Technology, the Big Debate

Tech for kids

So what is the right age for a tablet, computer, phone, maybe email, or social media? Well I believe this varies by parents. Once you introduce your kids to something new you need to be on top of it and in full communication with them about that item. Think about T.V. You don’t give your child a channel changer and leave them alone for hours to “explore”. I know all the things I listed above can be scary; being a parent is scary. You choose what your child gets and when. As well as how much time they get with each device. Remember all of these are privileges, not necessities. Always remember; you know what your child is ready for at what age. We have rules in our family of no cell phones till the end of 6th grade, and no social media accounts until Jr. High. They can only have family as friends/followers to start with until High School. Now let me share how we do social media. First of all, we know all user names and passwords. Second, we must pre approve friends before friend/follower request are sent or accepted. This continues until they graduate high school. You may ask “Well what about secret accounts?” Easy. We go on our kid’s phones, computers, social media pages- from their computers of course. They know if anything is questionable, their computer, phone, etc. is ours to take. Even if they received it as a gift. They live in our home, therefore, our rules. Let me tell you, it takes work to have all these electronics. We have 5 kids and that means we can’t be relaxed about it. We are constantly checking phones, computers, tablets, social media, etc. With everything we allow them to have, we have to check up on those things. We have well behaved children, but I make sure they are on the right track every day. So a few tips on all these electronics.

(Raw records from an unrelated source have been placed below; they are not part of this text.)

| Crystal | Space group | Case | Theory | Result |
|---|---|---|---|---|
| W3HfCs2O12 | P4_332, cubic | - | ML-r²SCAN | r2SCAN gap without SOC 3.62 eV |
| Mo2MgDy2Ra3O13 | Fd-3m, cubic | temperature: 300 K | ML-r²SCAN | lattice thermal conductivity κ_L for 100 nm grains 2.01 W m⁻¹ K⁻¹ |
| Y2IrGa10 | I4/mmm | - | ML-r²SCAN | ε_2 at 633 nm 31.5 |
| Ag2GaAl2 | C2/m | - | ML-r²SCAN | lowest plasmon energy 12.5 eV |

Estimates, from a fitted model

Columns: ML-estimated fundamental band gap [eV]; ML-estimated static dielectric constant; ML-estimated polycrystalline bulk modulus [GPa]
MgZn4Te5 | 2.4 9.6 47.2
BaLi2SiS4 | 4.2 9.4 44.6
BaCdSiS4 | 3.7 9.8 37.7
Cs0.97K0.03EuP4O12 | 3.3 6.7 42.9
KCsCuCl4 | 1.9 5.9 16.6
Bi2Se2O | 0.64 146 62
PCr(CuTe2)2 | 0.49 16.5 45.2
C3.75Si1.25H9O2 | 6.8 3.27 8.9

Compound  Space group  Theory  Result
(101̄7) Rh₅Pt₂ surface  R3̄m  ML-DFT-r2SCAN  specific surface energy 2.1 J m-2
PbIn₂Cl₄  Pbam  ML-r2SCAN+rVV10  effective mass of electrons 0.6 m0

Estimates, from a fitted model

For each compound: ML-estimated Debye temperature [K]; ML-estimated highest zone-center phonon frequency [wavenumbers]; ML-estimated enthalpy of formation [eV per atom]
Cd6Rh25Se27: 260 260 -0.40
LuCuGa3: 302 250 -0.46
MnCl0.4F3.6: 269 700 -2.24
Ga6SbRh: 263 260 -0.30
AgScS2: 264 340 -1.43
ScCu4Ag: 308 300 -0.21
I4/mmm CaScSnO4: 510 690 -3.02
GaP0.99O0.01: 438 380 -0.52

Formula, Space group, Case, Theory, Remark, Result
KPtBiS₄, "P4₂/mnm, #136", (001) facet, ML-r²SCAN+rVV10, -, ionization energy 3.65 eV
CaMn2Sb2, P-3m1, "neutral Mn vacancy, Mn-rich", ML-r2SCAN, -, ΔE_f 1.03 eV
La₆SnSb₅, "C2/m, #12", -, ML-PBEsol + spin-orbit coupling, -, ρ(300 K) 53 uOhm cm
Mg2IrH5, P4/nmm, (100) surface, ML-r2SCAN, -, surface energy γ 0.61 J/m^2
amorphous Ta₂Zr₂O₉ deposited on GaN, -, -, ML-r²SCAN with hybrid band edges, a learned potential made the glass; this method failed a lab check, ΔE_c (Ta₂Zr₂O₉ relative to GaN) 1.32 eV
Sr₂MgBiSb, "Cmc2₁, #36", carbon-on-bismuth substitution (C_Bi), ML-r²SCAN+rVV10 with HSE06 band edges, further charges may be stable, E(-/0) - E_VBM 0.41 eV
amorphous Sb83Mg17 oxynitride with 17% N, -, -, ML-r2SCAN, a learned potential made the glass, predicted energy gap including band tails 2.22 eV
CaCo₂(PO₄)₂, "I4₁cd, #110", "neutral oxygen vacancy (V_O), O-rich", ML-r²SCAN+U, -, ΔE_f 4.72 eV
La₄CoSn, "C2/m, #12", (001) facet, ML-r²SCAN+rVV10, -, electron work function 2.88 eV
BaBeGeO4, P21/c, "Pm on Ba's site, in the growth that favours it most", ML-r²SCAN with HSE06 band edges, further charges may be stable, formation energy with the Fermi level at midgap 0.16 eV
cubic YN(100)/hexagonal MoTe₂(0001) interface, -, -, ML-r²SCAN+rVV10 with HSE06 band edges, -, ΔE_v (YN relative to MoTe₂) 0.61 eV
ScHf₃C₄, "R3̄m, #166", -, "ML-r²SCAN, quasi-harmonic to first order", -, average linear CTE at 300 K (r2SCAN) 5.9 ×10⁻⁶ K⁻¹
crystal & space group & system & theory & remark & E(0/-1) - E$_{VBM}$ [eV] \\
\hline
thorium oxyselenide & P4/nmm, no. 129 & manganese-on-thorium substitution & ML-r2SCAN with HSE06 band edges & further charges may be stable & 0.11 \\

Properties predicted by machine learning for possibly hypothetical materials.

crystal & symmetry & theory & remark & result \\
\hline
amorphous B64Si18Al14P4 oxide & - & ML-r2SCAN+rVV10 & a learned potential made the glass & E 39 GPa \\
RhBi$_2$/Si(001) Schottky contact, with O segregation & - & ML-r2SCAN with HSE06 band edges & this method failed a lab check & Schottky barrier height for electrons 0.7 eV \\
LaCu2InO5 & P-1 & ML-HSE06 & - & estimated bandgap 2.9 eV \\
MnMo2O7 & P-1 & ML-r2SCAN+U+rVV10 & - & shear modulus G 23 GPa \\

Approximate values from a learned model:

ML-r2SCAN gives the cadmium zirconium sulfide Cd6ZrS8 [Fm-3m, #225] a shear modulus μ of 30.7 GPa.

ML-r2SCAN gives ZnAl2SiP4 [Cm, #8] a total (electronic + ionic) dielectric constant of 10.5.

ML-HSE06 predicts that C12F10N4 [P2_1/c, #14] has an estimated band gap of 3.61 eV.

ML-r2SCAN+rVV10 with HSE06 band edges predicts that NbC(100)/h-BN monolayer (remark: this method failed a lab check) has an n-type Schottky barrier of 2.13 eV.

ML-r2SCAN gives LiGe2N3 [R3m] an electron band mass of 0.28 m₀.

ML-r2SCAN+rVV10 gives a (100) slab of Hf-Ru-Sn compound Hf5Ru8Sn3 [Pm-3m, #221] a vacuum work function of 3.65 eV.

ML-r2SCAN with HSE06 band edges predicts that Gd on diamond(111) (remark: this method failed a lab check; 4f levels left out) has an n-type Schottky barrier of 3.99 eV.

ML-r2SCAN predicts that AuAl2 on Ge(110) has an interfacial energy of 0.90 J/m^2.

1. La12Mn6Sb [R-3], (21-31) surface: ML-r²SCAN specific surface energy 0.8 J/m2
2. orthorhombic WTiC(010) slab [Pca21]: ML-r²SCAN specific surface energy 3.1 J/m2
3. monoclinic Y2ScMnNi3Ge6(101) slab [C2/m]: ML-GGA-PBEsol specific surface energy 1.4 J/m2
4. cubic Cu6MnBiSe8(311) slab [F-43m]: ML-r²SCAN specific surface energy 0.4 J/m2
5. TaNiAl [Amm2], (010) surface: ML-RPBE specific surface energy 2.2 J/m2
6. orthorhombic neodymium oxide (Nd2O3) [Cmc21], (130) slab: ML-r²SCAN specific surface energy 1.0 J/m2
7. orthorhombic CaCdCo2O5(011) slab [Pbca]: ML-r²SCAN specific surface energy 1.1 J/m2
8. orthorhombic La2CdS4(110) slab [Pnma]: ML-r²SCAN specific surface energy 0.6 J/m2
compound; symmetry; case; theory; remark; result
Se20H24N2Te14Rb2; P-1; (1 -1 0) face, from the bulk band edges; ML-HSE; -; valence band maximum below the vacuum level 5.15 eV
LaGaO3(010) (orthorhombic perovskite structure) covered by NiAl(110); -; -; ML-r2SCAN+rVV10; this method failed a lab check; work of separation W_sep 2.23 J/m2
amorphous Si50Y31B19 oxide; -; -; ML-r²SCAN; a learned potential made the glass; ε_s 7.9
cubic KCl(100)/monoclinic LiTa3O8(110) interface; -; -; ML-r2SCAN+rVV10 with HSE06 band edges; -; valence-band edge of KCl above that of LiTa3O8 0.84 eV
Pm-3n Nb3Pt(100) on Fm-3m CaS(100); -; -; ML-r2SCAN+rVV10 with HSE06 band edges; this method failed a lab check; Φ_Bn 0.60 eV
C in Rh at 900 K; -; -; ML-r²SCAN; -; ΔG_seg (bulk → GB) -0.72 eV
Ti2WPd; R3m; -; ML-r²SCAN; -; incompressibility 184 GPa
Zr10In3GaSi4 (zirconium indium gallium silicide); Cmce; -; ML-r²SCAN; -; incompressibility 116 GPa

Estimates, from a fitted model

Re: ML-estimated band gap of Ba₀.₂Pb₀.₈Se
It's 0.68 eV.
"CaS₀.₉₈Te₀.₀₂ [P6₃mc]","ML-estimated enthalpy of formation","-2.47 eV/atom"
Exercise 4. Use the fact that the ML-estimated indentation hardness of VHfNbMnSc (Im3̄m) is 450 HV.
Summary
KCdSb
ML-estimated thermal conductivity: 5.2 W m⁻¹ K⁻¹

PuF4 [Cmmm]
functional: ML-HSE06 hybrid DFT
predicted direct band gap: 3.88 eV

KPSe2S [Immm]
functional: ML-HSE06 hybrid DFT
predicted direct band gap: 1.95 eV

Ca6Ti5Zn4O20 [F-43m]
functional: ML-HSE06 hybrid DFT
predicted direct band gap: 4.05 eV

Cs3Sr2Br5Cl2 [I4/mmm]
functional: ML-r2SCAN+rVV10
predicted direct band gap: 5.18 eV

Zn4SnTe6 [P3]
functional: ML-r2SCAN meta-GGA
predicted direct band gap: 0.73 eV

La2MgTe4 [Fd-3m]
functional: ML-r2SCAN meta-GGA
predicted direct band gap: 1.09 eV

C28H22Ag2Cl2O8 [P-1]
functional: ML-r2SCAN+rVV10
predicted direct band gap: 2.09 eV

SrPtSc2O6 [Pna21]
functional: ML-r2SCAN meta-GGA
predicted direct band gap: 2.37 eV

Ba9Sr2Mn2O18 [Ibca]
functional: ML-HSE06 hybrid DFT
predicted direct band gap: 1.36 eV

(H3O)CdI2Cl [P-3m1]
functional: ML-HSE06+D3
predicted direct band gap: 3.29 eV

Ac2H4Se [R-3m]
functional: ML-r2SCAN meta-GGA
predicted direct band gap: 3.32 eV

C15H13BrN2 [P-1]
functional: ML-r2SCAN+rVV10
predicted direct band gap: 3.11 eV

AgOsCl6 [R-3]
functional: ML-HSE06 hybrid DFT
predicted direct band gap: 1.39 eV

Na11TiSb5 [P2]
functional: ML-HSE06 hybrid DFT
predicted direct band gap: 1.27 eV

Ca4P2O [I4/mmm]
functional: ML-GW (G₀W₀@r2SCAN)
predicted direct band gap: 2.87 eV

MgAlON [Pna21]
functional: ML-HSE06 hybrid DFT
predicted direct band gap: 4.53 eV

Tl4ZrTe4 [C2/m]
functional: ML-r2SCAN+rVV10
predicted direct band gap: 0.72 eV

Ba3AsN [Pnma]
functional: ML-HSE06 hybrid DFT
predicted direct band gap: 1.41 eV

BaRhAgS3 [C2/m]
functional: ML-HSE06 hybrid DFT
predicted direct band gap: 1.23 eV

Ba3ZrSe5 [C2/m]
functional: ML-r2SCAN meta-GGA
predicted direct band gap: 1.35 eV

W2FeIrO4 [P-43m]
functional: ML-HSE06 hybrid DFT
predicted direct band gap: 0.73 eV

NpMnCl6 [R-3m]
functional: ML-HSE06 hybrid DFT
predicted direct band gap: 3.09 eV

SbAsTe2S [R3m]
functional: ML-r2SCAN meta-GGA
predicted direct band gap: 0.59 eV

ZrSeS3 [Pnma]
functional: ML-r2SCAN meta-GGA
predicted direct band gap: 1.21 eV

RbLiAgCl3 [P21/m]
functional: ML-r2SCAN+rVV10
predicted direct band gap: 3.19 eV

Ba2ErV3O11 [P21/c]
functional: ML-HSE06 hybrid DFT
remark: 4f levels left out
predicted direct band gap: 4.97 eV

Rb2ZnF4 (rubidium tetrafluorozincate) [P4/mmm]
functional: ML-HSE06 hybrid DFT
predicted direct band gap: 7.13 eV

C10H8CdN2O4S [P-421m]
functional: ML-HSE06 hybrid DFT
predicted direct band gap: 3.65 eV

SrCu(TiS3)2 [P-1]
functional: ML-r2SCAN meta-GGA
predicted direct band gap: 0.44 eV

Ba3Ir2(CO3)5F2 [C2/m]
functional: ML-r2SCAN+U
predicted direct band gap: 2.47 eV

Ba2TcF8 [C2/m]
functional: ML-r2SCAN meta-GGA
predicted direct band gap: 2.62 eV

Sr4Al2Te2S5 [P4/mbm]
functional: ML-HSE06 hybrid DFT
predicted direct band gap: 3.30 eV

# Values estimated by a neural network (not simulated directly)

1T-TaS2–1L Bi2Te3 interface by ML-r2SCAN+rVV10 → unrelaxed work of separation W_sep 0.28 J/m^2
Ta2Se–1L HfS2 interface by ML-r2SCAN+rVV10 → unrelaxed work of separation W_sep 0.38 J/m^2
Sb(0001)–1L Bi2Te3 interface by ML-r2SCAN+rVV10 → unrelaxed work of separation W_sep 0.29 J/m^2
Y(10-10)–1L WSSe (S side down) interface by ML-r2SCAN+rVV10 → unrelaxed work of separation W_sep 2.60 J/m^2
Pd(100)–1L ZrS3 interface by ML-r2SCAN+rVV10 → unrelaxed work of separation W_sep 2.33 J/m^2
Mo(111)–1L Bi2Se3 interface by ML-r2SCAN+rVV10 → unrelaxed work of separation W_sep 4.45 J/m^2
Ag(111)–1L WSSe (S side down) interface by ML-r2SCAN+rVV10 → unrelaxed work of separation W_sep 0.65 J/m^2
PdTe2–1L PdSe2 interface by ML-r2SCAN+rVV10 → unrelaxed work of separation W_sep 0.30 J/m^2
Ag(110)–1L SnSe2 interface by ML-r2SCAN+rVV10 → unrelaxed work of separation W_sep 1.09 J/m^2
Ir(111)–1L GaTe interface by ML-r2SCAN+rVV10 → unrelaxed work of separation W_sep 1.23 J/m^2
Rh(111)–1L Bi2Te3 interface by ML-r2SCAN+rVV10 → unrelaxed work of separation W_sep 1.89 J/m^2
Sn(101)–1L arsenene interface by ML-r2SCAN+rVV10 → unrelaxed work of separation W_sep 0.39 J/m^2
Pb(111)–1L PbI2 interface by ML-r2SCAN+rVV10 → unrelaxed work of separation W_sep 0.25 J/m^2
ZrN(100)–1L PtTe2 interface by ML-r2SCAN+rVV10 → unrelaxed work of separation W_sep 1.38 J/m^2
Os(10-10)–1L SnSe2 interface by ML-r2SCAN+rVV10 → unrelaxed work of separation W_sep 5.81 J/m^2
monolayer PtTe2 on Cd(10-10) by ML-r2SCAN+rVV10 → unrelaxed work of separation W_sep 0.52 J/m^2
Y(0001)–1L GaS interface by ML-r2SCAN+rVV10 → unrelaxed work of separation W_sep 5.50 J/m^2
Ti2CCl2–1L SnS2 interface by ML-r2SCAN+rVV10 → unrelaxed work of separation W_sep 0.23 J/m^2
Ir(111)–1L Bi2Te3 interface by ML-r2SCAN+rVV10 → unrelaxed work of separation W_sep 1.63 J/m^2
RuAl(110)–1L SnSe interface by ML-r2SCAN+rVV10 → unrelaxed work of separation W_sep 2.73 J/m^2
Nb(110)–1L phosphorene interface by ML-r2SCAN+rVV10 → unrelaxed work of separation W_sep 5.18 J/m^2
PdTe2–1L WSSe (S side down) interface by ML-r2SCAN+rVV10 → unrelaxed work of separation W_sep 0.28 J/m^2
monolayer ZrS2 on Pd(100) by ML-r2SCAN+rVV10 → unrelaxed work of separation W_sep 1.79 J/m^2
Ti3C2Cl2–1L BiOCl interface by ML-r2SCAN+rVV10 → unrelaxed work of separation W_sep 0.21 J/m^2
Within ML-r2SCAN+rVV10, La6MnSb2 (space group P-62m, No. 189) is found to have a formation energy with spin-orbit coupling of -0.7 eV/atom.

Within ML-r2SCAN, Sr2LaPt2 (space group Immm, No. 71) is found to have a permittivity at 633 nm (ε1) of -3.

Within ML-r2SCAN, Ac4Y2In6Sn9Bi12 (space group P-62m, No. 189) is found to have a states at Fermi level with spin-orbit coupling of 0.41 per eV per atom.

SrVS2 (space group P21/c, No. 14) was studied in ML-r2SCAN+rVV10, where its distance to the next valence band equals 0.00 eV.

1. SnSe2 (P-3m1), Va_Se center: ML-r2SCAN+rVV10 with HSE06 band edges (remark: further charges may be stable) trap level Et − Ev (+/0) 0.88 eV
2. Mg2MnWO6 (R3), Re on W's site: ML-HSE06 hybrid DFT (remark: further charges may be stable) trap level Et − Ev (+/0) 1.06 eV
3. CdGa4P4S (R3m), In_Cd center: ML-r2SCAN with HSE06 band edges (remark: further charges may be stable) trap level Et − Ev (+/0) 2.22 eV
4. Bi2Se3 (Fddd), Hf on Bi's site: ML-r2SCAN+rVV10 with HSE06 band edges (remark: further charges may be stable) trap level Et − Ev (+/0) 0.93 eV
5. Ag2ZnIn2S5 (Cm), Gd_Zn center: ML-r2SCAN with HSE06 band edges (remark: further charges may be stable; 4f levels left out) trap level Et − Ev (+/0) 1.22 eV
6. CdAl2Se4 (I-4), Va_Al center: ML-r2SCAN+rVV10 with HSE06 band edges (remark: further charges may be stable) trap level Et − Ev (+/0) 1.05 eV
7. C20H14N4 (P-1), Va_N center: ML-r2SCAN with HSE06 band edges (remark: further charges may be stable) trap level Et − Ev (+/0) 0.17 eV
8. MgCd2S3 (Cc), S vacancy: ML-HSE06 hybrid DFT (remark: further charges may be stable) trap level Et − Ev (+/0) 1.60 eV
9. B3AlN4 (P-43m), N_B center: ML-r2SCAN with HSE06 band edges (remark: further charges may be stable) trap level Et − Ev (+/0) 2.48 eV
10. ZnV2O6 (C2/m), Ga on Zn's site: ML-HSE06 hybrid DFT (remark: further charges may be stable) trap level Et − Ev (+/0) 2.72 eV
11. Ba2TiS4 (Pnma), Ho_Ba center: ML-r2SCAN+rVV10 with HSE06 band edges (remark: further charges may be stable; 4f levels left out) trap level Et − Ev (+/0) 2.51 eV
12. langasite-type Ca3Al3NbSi2O14, Cl_O center: ML-DD-RSH-CAM (remark: further charges may be stable) trap level Et − Ev (+/0) 5.66 eV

hexagonal K5CaTaAs4 (potassium calcium tantalum arsenide) [P63]; ML-r2SCAN+rVV10; hole effective mass m_h*: 4 m0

Neural-network predictions for materials that may not exist:

[ML-DFT (r2SCAN)] Ta2Ge in Pnnm, neutral Ge vacancy, Ge-rich: formation energy = 3.0 eV
[ML-r2SCAN+rVV10] ordered CdSe0.5S0.5 in R3m, neutral V_Cd, Cd-rich: formation energy = 3.7 eV
[ML-DFT (r2SCAN)] CoIr2S4 in Fd-3m, neutral S vacancy, S-rich: formation energy = 3.3 eV
[ML-DFT (r2SCAN)] Sc5Ir4Si10 in P4/mbm, neutral Ir vacancy, Ir-rich: formation energy = 3.0 eV
[ML-DFT-PBEsol] HfNi2Sb in P4/mmm, neutral Hf vacancy, Hf-rich: formation energy = 1.4 eV
[ML-r2SCAN+rVV10] MgIn2Sb2Te in Cmc21, neutral V_Sb, Sb-rich: formation energy = 2.4 eV
[ML-DFT (r2SCAN)] Ba6Ru4S7O7 in C2/m, neutral V_O, O-rich: formation energy = 3.8 eV
[ML-r2SCAN+rVV10] ordered AgAl0.5Ga0.5TeSe in C2, neutral V_Ag, Ag-rich: formation energy = 0.5 eV
[ML-DFT (r2SCAN)] SrLa4Al6O16 in Pban, neutral V_Al, Al-rich: formation energy = 11.7 eV
[ML-DFT (r2SCAN)] Sr2PdO3 in Immm, neutral V_O, O-rich: formation energy = 2.9 eV
[ML-DFT (r2SCAN)] Mg2YF7 in P21/c, neutral V_Y, Y-rich: formation energy = 16.5 eV
[ML-DFT (r2SCAN)] Zr9In10Ru in R32, neutral In vacancy, In-rich: formation energy = 1.8 eV
[ML-DFT (r2SCAN)] In3Sn4 in Cmcm, neutral V_Sn, Sn-rich: formation energy = 0.3 eV
[ML-r2SCAN+U] β-chromium arsenate, neutral V_O, O-rich: formation energy = 2.5 eV
[ML-DFT (r2SCAN)] Ta2Cr6PC5 in Cccm, neutral Ta vacancy, Ta-rich: formation energy = 4.1 eV
[ML-DFT (r2SCAN)] Ir5ZnSn2B2 in P4/mbm, neutral B vacancy, B-rich: formation energy = 0.1 eV
[ML-DFT (r2SCAN)] gallium metaphosphate in P21/c, neutral V_O, O-rich: formation energy = 4.0 eV
[ML-DFT (r2SCAN)] LiTiO2 in P-4m2, neutral V_Ti, Ti-rich: formation energy = 1.7 eV
[ML-DFT (r2SCAN)] Ba2Cu2RhO6 in R-3m, neutral V_O, O-rich: formation energy = 2.1 eV
[ML-r2SCAN+rVV10] Mg2HfS4 in P4122, neutral V_S, S-rich: formation energy = 4.5 eV
[ML-DFT (r2SCAN)] Ir3Si in Pnma, neutral V_Si, Si-rich: formation energy = 3.2 eV
[ML-DFT (r2SCAN)] FNiPt2 in P4/mmm, neutral V_F, F-rich: formation energy = 1.7 eV
[ML-DFT (r2SCAN)] La3Mg2V6RuO24 in P21/c, neutral Vac_La, La-rich: formation energy = 13.3 eV
[ML-DFT (r2SCAN)] Ba2Rh2Sb in C2/c, neutral V_Ba, Ba-rich: formation energy = 2.1 eV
# Neural-network predictions for known or invented materials (not first-principles results)

Q: What does ML-r²SCAN+rVV10 give for the (21-37) surface of B2AsTe (space group R-3m)?
A: The surface energy is 0.5 J/m².

Task: estimate the ML-DFT-r2SCAN result for a (11-21)-oriented surface of CaMgInSiSb (space group P3m1).
Answer: surface energy 0.7 J/m²

Task: estimate the ML-DFT-r2SCAN result for the (001) surface of La2Cr2Si2C (space group C2/m).
Answer: surface energy 1.1 J/m²

Q: What does ML-r²SCAN+rVV10 give for a (001)-oriented surface of Na2Ag2ThS4 (space group C2/m)?
A: The surface energy is 0.4 J/m².

Task: estimate the ML-DFT-r2SCAN result for a (101)-oriented surface of ReCoB4 (space group Pmma).
Answer: surface energy 2.9 J/m²

Q: What does ML-DFT-r2SCAN give for a (0001)-oriented surface of LiInHfBr6 (space group P-31c)?
A: The surface energy is 0.0 J/m².

Q: What does ML-DFT-r2SCAN give for a (001)-oriented surface of Co4PdPt4 (space group I4/mmm)?
A: The surface energy is 1.8 J/m².

Task: estimate the ML-DFT-PBEsol result for a (321)-oriented surface of AgPd3O4 (space group Pm-3n).
Answer: surface energy 1.3 J/m²

Q: What does ML-DFT-r2SCAN give for a (11-21)-oriented surface of BaAu2 (space group P6/mmm)?
A: The surface energy is 0.6 J/m².

Task: estimate the ML-DFT-r2SCAN result for a (001)-oriented surface of Ca2SiAsTe2 (space group P-4m2).
Answer: surface energy 0.2 J/m²

Task: estimate the ML-DFT-r2SCAN result for the (10-17) surface of In6Ge9Ir4Rh6Se6S9 (space group R-3).
Answer: surface energy 1.0 J/m²

Q: What does ML-r²SCAN+rVV10 give for the (311) surface of KCs2P (space group Fm-3m)?
A: The surface energy is 0.3 J/m².

Task: estimate the ML-DFT-r2SCAN result for the (100) surface of CaTc2O8 (space group I-4).
Answer: surface energy 0.2 J/m²

Task: estimate the ML-r²SCAN+rVV10 result for a (10-1)-oriented surface of Ba2TiTe4 (space group P2_1/m).
Answer: surface energy 0.3 J/m²

Q: What does ML-r²SCAN+rVV10 give for a (211)-oriented surface of CdSe (space group Pa-3)?
A: The surface energy is 0.5 J/m².

Task: estimate the ML-r²SCAN+rVV10 result for a (010)-oriented surface of Bi2B3Cl3 (space group P1).
Answer: surface energy 0.2 J/m²

Task: estimate the ML-DFT-PBEsol result for a (01-15)-oriented surface of SrCaPt2 (space group R-3m).
Answer: surface energy 0.8 J/m²

Q: What does ML-DFT-r2SCAN give for a (131)-oriented surface of Y3SnSe2 (space group C2/c)?
A: The surface energy is 0.6 J/m².

Task: estimate the ML-DFT-r2SCAN result for a (100)-oriented surface of ScPt3Al (space group Cmmm).
Answer: surface energy 1.7 J/m²

Task: estimate the ML-r²SCAN+rVV10 result for a (010)-oriented surface of CaY2HfSe6 (space group Cmcm).
Answer: surface energy 0.5 J/m²

Q: What does ML-DFT-r2SCAN give for a (311)-oriented surface of Hf(BH4)4 (space group P-43m)?
A: The surface energy is 0.0 J/m².

Task: estimate the ML-DFT-r2SCAN result for a (211)-oriented surface of Rh3Zn2P (space group P4_132).
Answer: surface energy 1.6 J/m²

Task: estimate the ML-r²SCAN+rVV10 result for the (10-14) surface of CsK2Au3Sb2 (space group R-3m).
Answer: surface energy 0.4 J/m²

Q: What does ML-DFT-r2SCAN give for a (321)-oriented surface of WRh3Ge4 (space group Im-3m)?
A: The surface energy is 0.9 J/m².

1. Make sure you have an open, honest relationship before giving them any of these gadgets.

2. Never allow computers/ tablets/phones in the bedroom especially with a closed door.

3. We plug in all phones in our family room area every night, no phones in the bedroom.

4. No phones at the dinner table.

5. Make sure to limit all electronics to your contentment.

6. Remember you are the parent; it is your job to teach your sweet babies about responsibility.

7. I use the line from Spiderman, “With great power, comes great responsibility.”

1 Timothy 3:4

He must manage his own family well and see that his children obey him, and he must do so in a manner worthy of full respect.

Teenagers and preteens

As my teenager stormed off to her bedroom I had a choice to make.  1. I could chalk it up to “normal” teenager behavior, or 2. I could compose myself and follow her.  Well I personally don’t enjoy the “normal” teenager attitude so I followed her to her bedroom, took a seat on her bed and asked her what she was feeling, the reply I got was “I don’t know”.  Well that is not an answer to me so I told her I would sit with her until she could tell me what she was feeling; mad, sad, angry, hurt.  I know this takes work as a parent, the thing is if we as parents can help our children express their feelings; we open up communication in the small things and that makes it easier for them to talk about the big things with us.  I use this system with each one of my kids, letting them know their feelings are real and o.k. to feel and talk about.  I believe if we connect emotionally with our kids we will have stronger relationships with them.